Stephen Best Seminar on None Like Us: Blackness, Belonging, Aesthetic Life


 Poetics, History, Theory at UCI     Nov 5 2019 | 4:30 PM - 6:00 PM HG 1010

Join us for a seminar with Stephen Best, Associate Professor of English at the University of California, Berkeley. We will discuss the introduction and first chapter from his latest book, None Like Us: Blackness, Belonging, Aesthetic Life (Duke University Press, 2018). A PDF of the relevant pages can be found below.

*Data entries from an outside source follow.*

{"formula": "one Al atom on free-standing graphene with a trivacancy", "case": "where it lands", "xc": "r²SCAN+rVV10", "remark": "this method missed its lab check", "perpendicular distance from the mid-plane of the sheet [Å]": 0.20}
{"formula": "rutile-structured TiO₂ with 2 yttrium substituted for titanium and 1 missing oxygen atom per 8 formula units", "case": "Imm2 configuration, lowest in energy of those found, (110) film with biaxial strain η = +2%", "xc": "LDA", "remark": "not checked against measurements; for one orientation of the dopants", "total-energy difference (strained minus stress-free cell) [meV per formula unit]": 38.3, "average in-plane stress σ_avg (> 0 for tension) [GPa]": 8.8}
{"formula": "amorphous Al2O3 with 7.2 F per nm²", "case": "Cl atom (bonded to Ti, and to Al of the surface; Cl-Ti 2.66 Å, Cl-surface Al 2.30 Å) of intact adsorbed TiCl4, coverage 0.90 per nm²", "xc": "PBEsol ΔSCF on r²SCAN+rVV10 geometries", "remark": "its lab check passed, but had no case like this; one small patch, and a learned potential made the glass; the surface is metastable, as it has a lower form; partly dissociated, with a bond stretched by over 18%; a bond of the surface opens", "Cl 2p3/2 core-level binding energy (CLBE, from the surface's pre-adsorption vacuum level, aligned to one measured peak) [eV]": 205.99}
{"formula": "vacant O site with 2 neighboring Hf exchanged for 2 Al near the boundary between an amorphous HfO₂ film and the underlying amorphous In₂O₃", "case": "0.0 Å deep in a-HfO₂, measured from interface 1", "xc": "HSE06", "remark": "one site in one model; the defect moves or rebonds away from this site; a nearby site is lower; a lower state of another sort isn't counted; this method missed its lab check", "Fermi level above the amorphous In₂O₃ VBM at which charge states +2 and 0 have equal formation energy [eV]": 1.73}
{"formula": "Pd grown pseudomorphically on Rh(111)", "xc": "r²SCAN+rVV10", "remark": "this method missed its lab check on wetting; the slab's magnetism may be an artefact; this method wrongly makes the bulk metal magnetic", "formation energy per atom of monolayer 1 relative to the unstrained bulk metal (negative = wetting) [eV]": -0.24, "differential formation energy per atom of monolayer 2 (reference: unstrained bulk metal) [eV]": 0.02, "differential formation energy per atom of monolayer 3 (reference: unstrained bulk metal) [eV]": 0.04, "surface energy change Δγ at 1 ML, with the film metal referenced to its bulk [J m⁻²]": -0.62}
{"formula": "amorphous InGaZnO4 with 6.9 OH per nm²", "case": "reaction O-H* + In(acac)3 → O-In(acac)2* + Hacac (first ligand exchange), 1.16 nm² cell", "xc": "RPBE//r²SCAN+rVV10", "remark": "not checked against measurements; one patch of a glass that a learned potential made", "adsorption energy before reaction (negative if bound) [eV]": 1.14, "overall reaction energy, from separated reactants to separated products [eV]": 0.58, "product-complex energy relative to the separated reactants (products adsorbed, not yet desorbed) [eV]": 2.11, "energy of desorption of the gaseous product [eV]": -1.53}
{"formula": "amorphous HfO₂ with 6.7 OH/nm²", "case": "reaction O-H* + Hf(NMe2)4 → O-Hf(NMe2)3* + HNMe2 (Hf(NMe2)4 = tetrakis(dimethylamido)hafnium) at a full inhibitor layer of butanethiol (bound by BuSH + OH* → C4H9S* + H2O; 3.3 per nm²), less one molecule per cell,, A = 1.19 nm² per cell", "xc": "optB88-vdW//r²SCAN+rVV10", "remark": "not checked against measurements; one patch of a glass that a learned potential made; the separated products may be too high", "energy of the separated products relative to the separated reactants [eV]": -1.68}
{"formula": "gas-phase dissociative ionization e⁻ + AsH(tBu) → As(tBu) + H⁺ + 2 e⁻", "xc": "ωB97M-V//ωB97X-D3(BJ)", "remark": "not checked against measurements", "reaction threshold energy from thermochemistry at 0 K [eV]": 16.38}
{"formula": "gas-phase reaction Ge(tBu)4 → GeH(tBu)3 + Me2C=CH2", "xc": "ωB97M(2)//PBE0-D3(BJ)", "remark": "not checked against measurements", "ΔH_298K for the reaction [kJ/mol]": 60.1}
{"formula": "the aqueous cleavage of the Sn-O bond of Sn(OH)3-OZn(OH)(H2O)2 (a cluster model of an oxide of In, Ga, Zn or Sn, such as IGZO or ITO) by H2O2 (keeping its O-O bond)", "case": "3 further explicit waters, etchant at 1 mol/L, a path on which the metal first binds the new group", "xc": "ωB97M-V/SMD//B3LYP-D4", "remark": "this method missed its lab check; another path, with a much lower barrier, may be taken instead; the metal has fewer neighbors than in many solids, so may react far more easily than its film; the metal may hold too few waters; ωB97M-V's barriers on metals are below measured ones; forms with a further bridge, which can be much lower, were left out", "ΔG‡ component at 25 °C from the electronic energy in vacuum [kJ/mol]": 22.2, "continuum solvation contribution to ΔG‡ at 25 °C [kJ/mol]": 47.9, "zero-point correction to the Gibbs free energy barrier at 25 °C [kJ/mol]": -9.6, "thermal enthalpy contribution to ΔG‡ at 25 °C [kJ/mol]": -2.3, "entropic component of the activation free energy (−TΔS, 25 °C) [kJ/mol]": 3.5}
{"formula": "loss of one Cl atom from adsorbed IrCl(CO)₂ to the Ir(111) surface, leaving Ir(CO)₂* and Cl*", "xc": "rev-vdW-DF2", "remark": "this method puts whole depositions too far uphill", "reaction energy for separately adsorbed reactants and products [eV]": 0.13}
{"formula": "Si dangling bond (backed by two O and one Si) with added Cl near the interface of SiO2 on Si(110)", "case": "1.4 Å deep in a-SiO₂, measured from interface 1", "xc": "HSE06", "remark": "one site in one model", "spin-only total magnetic moment of the supercell, charge state 0 [μB]": 0.00, "Cl–Si bond length, the shortest bond of the Cl atom, in charge state 0 [Å]": 2.032, "IAO charge of the Cl atom, charge state 0 [e]": -0.28}
{"formula": "m-ZrO₂", "case": "H in an interstitial position, charge 0, spin 1/2, about C1 symmetry, nucleus: Zr with 7 O at 2.08 to 2.26 Å, 3.24 Å from the atom with the most spin", "xc": "r²SCAN on HSE06 geometries", "remark": "this charge is never the stable one", "site spin magnetisation (Voronoi-cell integration) [electrons]": 0.145}
{"formula": "wurtzite Al0.67Sc0.33N with Ga on 8.33% of the cation sites", "case": "(0001) film at 0% biaxial strain, one quasi-random Al28Sc16Ga4N48 cell, uniform polarization reversal through the layered hexagonal structure", "xc": "PBEsol", "remark": "the same calculation in r2SCAN+rVV10 missed its lab check; real films switch at far lower fields", "theoretical intrinsic coercivity from the steepest slope of the polarization-reversal path, forward [MV/cm]": 19.7, "backward intrinsic coercive field (maximum-slope estimate from the switching path) [MV/cm]": 19.8}
{"formula": "Cu", "sg": "Fm3̄m", "case": "Cr on Cu's site at the top of the slip by 1/2[1-10] on (110)", "xc": "r2SCAN", "remark": "not checked against measurements", "ΔE_seg (site adjacent to the fault plane, nearest position, negative = segregation favored) [eV]": 0.039, "segregation energy at the lowest-energy site near the fault (negative = bound) [eV]": -0.048}
{"formula": "α-cristobalite SiO2(101) with 4.9 single silanols per nm²", "case": "band of the antisymmetric Mo-Cl stretch of Cl bonded to Mo (one mode per cell) at the reacting site after the step O-MoCl4* + NH3 → O-MoCl3(NH2)* + HCl (earlier: MoCl5 binds at O-H and loses Cl as HCl), 1.6 nm² cell", "xc": "r²SCAN+rVV10", "remark": "the product may have lower forms", "mean length of the bonds involved in the stretch [Å]": 2.279, "longitudinal Cartesian force constant between the bonded atoms [eV/Å²]": 12.7}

About the book and the seminar:
It passes for an unassailable truth that the slave past provides an explanatory prism for understanding the black political present. In None Like Us, Stephen Best reappraises what he calls “melancholy historicism”—a kind of crime scene investigation in which the forensic imagination is directed toward the recovery of a “we” at the point of “our” violent origin. Best argues that there is and can be no “we” following from such a time and place, that black identity is constituted in and through negation, taking inspiration from David Walker’s prayer that “none like us ever may live again until time shall be no more.” Best draws out the connections between a sense of impossible black sociality and strains of negativity that have operated under the sign of queer. In None Like Us the art of El Anatsui and Mark Bradford, the literature of Toni Morrison and Gwendolyn Brooks, even rumors in the archive, evidence an apocalyptic aesthetics, or self-eclipse, which opens the circuits between past and present and thus charts a queer future for black study.

Stephen Best is Professor of English at UC Berkeley and also the author of The Fugitive's Properties: Law and the Poetics of Possession (Chicago, 2004). His research pursuits in the fields of American and African American criticism have been rather closely aligned with a broader interrogation of literary critical practice. His scholarship encompasses a variety of fields and materials: American and African-American literature and culture, cinema and technology, rhetoric and law, queer and critical theory.